* _Problem description_
Start your answer with the line containing "DFT-HSE06 predicts that ZnGeAsP" and end it with the last line of the records below, retyping every line between exactly and adding nothing.

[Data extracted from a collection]
▬▬▬▬▬▬▬▬▬▬

compound  symmetry  functional  result
cadmium mercury oxide (CdHg$_{3}$O$_{4}$)  Pm, no. 6  rev-vdW-DF2  onset of strong absorption (10 per μm) 2.067 eV; reflectance at 589 nm 25.00 %; refractive index at 589 nm 2.906; extinction coefficient at 589 nm 0.491; refractive index at 193 nm 1.980; extinction coefficient at 193 nm 1.323
Zn$_{4}$SSe$_{2}$Te  Amm2, no. 38  hybrid DFT (HSE06)  volume 23.7 Å³/atom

Calculated properties

DFT-HSE06 predicts that Hg2S2O7 (space group #15) has a calculated band gap of 4.0 eV.
DFT-HSE06 gives ScNbO4 (space group Pnc2) a calculated band gap of 4.9 eV. Measurements on ScNbO4 (monoclinic wolframite-type, P2/c) find a band gap of 4.8 eV (powder, UV-vis diffuse reflectance).
DFT-HSE06 gives Bi2ZnO4 (space group I222) a calculated band gap of 3.4 eV.
vdW-DF-cx gives ordered Ga0.75Al0.25Se (space group #156) a calculated band gap of 1.1 eV.
DFT-r2SCAN predicts that RbMoO3F (space group #11) has a calculated band gap of 3.6 eV.
DFT-HSE06 gives double perovskite Cs2AgAsCl6 a calculated band gap of 2.0 eV.
DFT-r2SCAN gives ZnNbN2 (space group #160) a calculated band gap of 0.0 eV.
DFT-HSE06 gives Na2PtBr4 (space group #87) a calculated band gap of 2.9 eV.
DFT-PBEsol predicts that YCu (space group Pm-3m) has a calculated band gap of 0.0 eV. As measured, it has a band gap of 0 eV (B2 (CsCl type), a metal, no gap).
DFT-HSE06 predicts that BaTi(PO4)2 (space group #12) has a calculated band gap of 4.5 eV. In experiments on BaTi(PO4)2 (phase not stated), the band gap is 3.8 eV (298 K).
DFT-HSE06 predicts that ZnGeAsP (space group I212121) has a calculated band gap of 1.6 eV.
DFT-PBEsol predicts that YAlSi (space group #63) has a calculated band gap of 0.0 eV.
DFT-HSE06 gives Cd2PbAs2 (space group P-3m1) a calculated band gap of 0.2 eV.
DFT-r2SCAN predicts that K2Zn2AlAs3 (space group #6) has a calculated band gap of 0.9 eV.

▬▬▬▬▬▬▬▬▬▬

* _Answer below_
DFT-HSE06 predicts that ZnGeAsP (space group I212121) has a calculated band gap of 1.6 eV.
DFT-PBEsol predicts that YAlSi (space group #63) has a calculated band gap of 0.0 eV.
DFT-HSE06 gives Cd2PbAs2 (space group P-3m1) a calculated band gap of 0.2 eV.
DFT-r2SCAN predicts that K2Zn2AlAs3 (space group #6) has a calculated band gap of 0.9 eV.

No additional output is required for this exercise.